If it is a major flaw, then I would strongly counsel him away from it. It will dominate the story. Ars Majica is a setting where magi interact with the unusual. The problem he will get his covenant in due to cleansing undesirables will be high.

A minor flaw, he can be talked down by his coven buddies, sneak behind their back and do an occasional cleansing, etc.

I will put the onus on the player to explain how it affects his daily activities and interaction. Prompt him with some questions like: how did you spent your apprenticeship with such behaviour ? How people perceive you ? How do you treat grogs ? How can people earn your trust or change your opinion about themselves?

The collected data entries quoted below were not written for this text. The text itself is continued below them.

B 0.611 0.695 33.987
B 3.364 4.814 34.025
B 0.739 8.924 34.143
Nb 0.586 13.151 34.134
B 3.304 13.234 34.108
Nb 0.671 4.83 34.238
Nb 3.468 9.046 34.179
Nb 3.256 0.672 34.258
O 1.467 16.475 34.74
O 5.141 1.434 34.912
O 4.247 3.937 34.893
O 2.507 5.683 34.879
O 2.371 14.024 34.944
O 1.671 8.188 34.967
O 5.258 9.783 34.969
O 4.22 12.398 34.993
O 2.979 10.316 35.617
O 3.707 16.051 35.59
O 2.911 1.924 35.682
O 1.065 3.511 35.668
O 0.294 6.14 35.656
O 3.839 7.723 35.686
O 1.069 11.887 35.653
O 0.195 14.466 35.706
Nb 4.709 2.732 36.444
Nb 2.071 6.921 36.444
B 2.018 11.106 36.436
Nb 4.731 11.112 36.429
Nb 1.941 15.251 36.424
B 4.672 15.274 36.441
B 1.994 2.746 36.479
B 4.752 6.929 36.462
O 2.955 3.498 37.231
O 3.805 6.138 37.236
O 1.096 10.331 37.239
O 2.952 11.863 37.238
O 3.729 14.555 37.25
O 0.215 16.096 37.191
O 1.061 1.988 37.259
O 0.293 7.662 37.259
O 4.297 1.41 37.918
O 5.12 4.059 37.912
O 1.616 5.575 37.916
O 2.437 8.237 37.925
O 4.312 9.771 37.924
O 5.118 12.434 37.928
O 1.592 13.971 37.931
O 2.404 16.634 37.896
Nb 0.663 0.637 38.718
B 3.363 0.637 38.718
B 0.663 4.822 38.718
Nb 3.363 4.822 38.718
Nb 0.663 9.008 38.718
B 3.363 9.008 38.718
B 0.663 13.193 38.718
Nb 3.363 13.193 38.718
O 2.425 1.405 39.521
O 1.601 4.046 39.513
O 5.126 5.591 39.521
O 4.301 8.232 39.513
O 2.425 9.776 39.521
O 1.601 12.417 39.513
O 5.126 13.961 39.521
O 4.301 16.602 39.513
O 0.251 1.956 40.202
O 3.775 3.497 40.195
O 2.951 6.141 40.202
O 1.074 7.682 40.195
O 0.251 10.326 40.202
O 3.775 11.867 40.195
O 2.951 14.511 40.202
O 1.074 16.053 40.195
Nb 2.013 2.729 41
B 4.712 2.73 41
B 2.012 6.915 41
Nb 4.714 6.914 41
Nb 2.013 11.099 41
B 4.712 11.101 41
B 2.012 15.286 41
Nb 4.714 15.284 41
O 3.771 1.981 41.808
O 0.255 3.485 41.803
O 1.071 6.167 41.808
O 2.955 7.67 41.803
O 3.771 10.352 41.808
O 0.255 11.855 41.803
O 1.071 14.537 41.808
O 2.955 16.041 41.803
O 1.604 1.392 42.474
O 2.42 4.074 42.469
O 4.305 5.577 42.474
O 5.121 8.26 42.469
O 1.604 9.762 42.474
O 2.42 12.445 42.469
O 4.305 13.947 42.474
O 5.121 16.63 42.469
B 0.663 0.637 43.279
Nb 3.363 0.637 43.279
Nb 0.663 4.822 43.279
B 3.363 4.822 43.279
B 0.663 9.008 43.279
Nb 3.363 9.008 43.279
Nb 0.663 13.193 43.279
B 3.363 13.193 43.279
O 5.126 1.405 44.082
O 4.301 4.046 44.074
O 2.425 5.591 44.082
O 1.601 8.232 44.074
O 5.126 9.776 44.082
O 4.301 12.417 44.074
O 2.425 13.961 44.082
O 1.601 16.602 44.074
O 2.951 1.956 44.763
O 1.074 3.497 44.756
O 0.251 6.141 44.763
O 3.775 7.682 44.756
O 2.951 10.326 44.763
O 1.074 11.867 44.756
O 0.251 14.511 44.763
O 3.775 16.053 44.756
B 2.012 2.73 45.561
Nb 4.714 2.729 45.561
Nb 2.013 6.914 45.561
B 4.712 6.915 45.561
B 2.012 11.101 45.561
Nb 4.714 11.099 45.561
Nb 2.013 15.284 45.561
B 4.712 15.286 45.561
O 1.073 1.965 46.356
O 2.953 3.5 46.351
O 3.774 6.15 46.356
O 0.252 7.686 46.351
O 1.073 10.335 46.356
O 2.953 11.871 46.351
O 3.774 14.52 46.356
O 0.252 16.056 46.351
O 4.303 1.404 47.037
O 5.123 4.059 47.034
O 1.603 5.59 47.037
O 2.423 8.244 47.034
O 4.303 9.775 47.037
O 5.123 12.429 47.034
O 1.603 13.96 47.037
O 2.423 16.614 47.034
Nb 0.663 0.636 47.846
B 3.364 0.637 47.813
B 0.663 4.823 47.813
Nb 3.364 4.821 47.846
Nb 0.663 9.007 47.846
B 3.364 9.008 47.813
B 0.663 13.193 47.813
Nb 3.364 13.192 47.846
O 2.435 1.44 48.604
O 1.593 4.015 48.6
O 5.135 5.625 48.604
O 4.293 8.2 48.6
O 2.435 9.81 48.604
O 1.593 12.385 48.6
O 5.135 13.995 48.604
O 4.293 16.571 48.6
O 0.185 1.86 49.388
O 3.844 3.599 49.387
O 2.885 6.046 49.388
O 1.143 7.784 49.387
O 0.185 10.231 49.388
O 3.844 11.969 49.387
O 2.885 14.416 49.388
O 1.143 16.154 49.387
Nb 2.017 2.73 50.05
Nb 4.717 6.915 50.05
Nb 2.017 11.101 50.05
Nb 4.717 15.286 50.05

Often player pick up a flaw and leave the ST to handle it. Push back by asking how did he lived all those years with such flaw? How many “incidents” and “cover ups” ? Was it encourage by his master or was he horrified and wanted to get rid of this trouble-making apprentice ?

It will make the player think about his character’s behaviour and why people would accept to associate with such fanatic. He might have to rethink his approach and refine it. By default, one cannot reject a player, but a character that is insufferable? why would other PCs accept to have such trouble magnet / killing monster amongst them ? If he is hiding his flaw to be accepted within a covenant, how does he do that ? when can he not hold anymore and torch his neighbour ?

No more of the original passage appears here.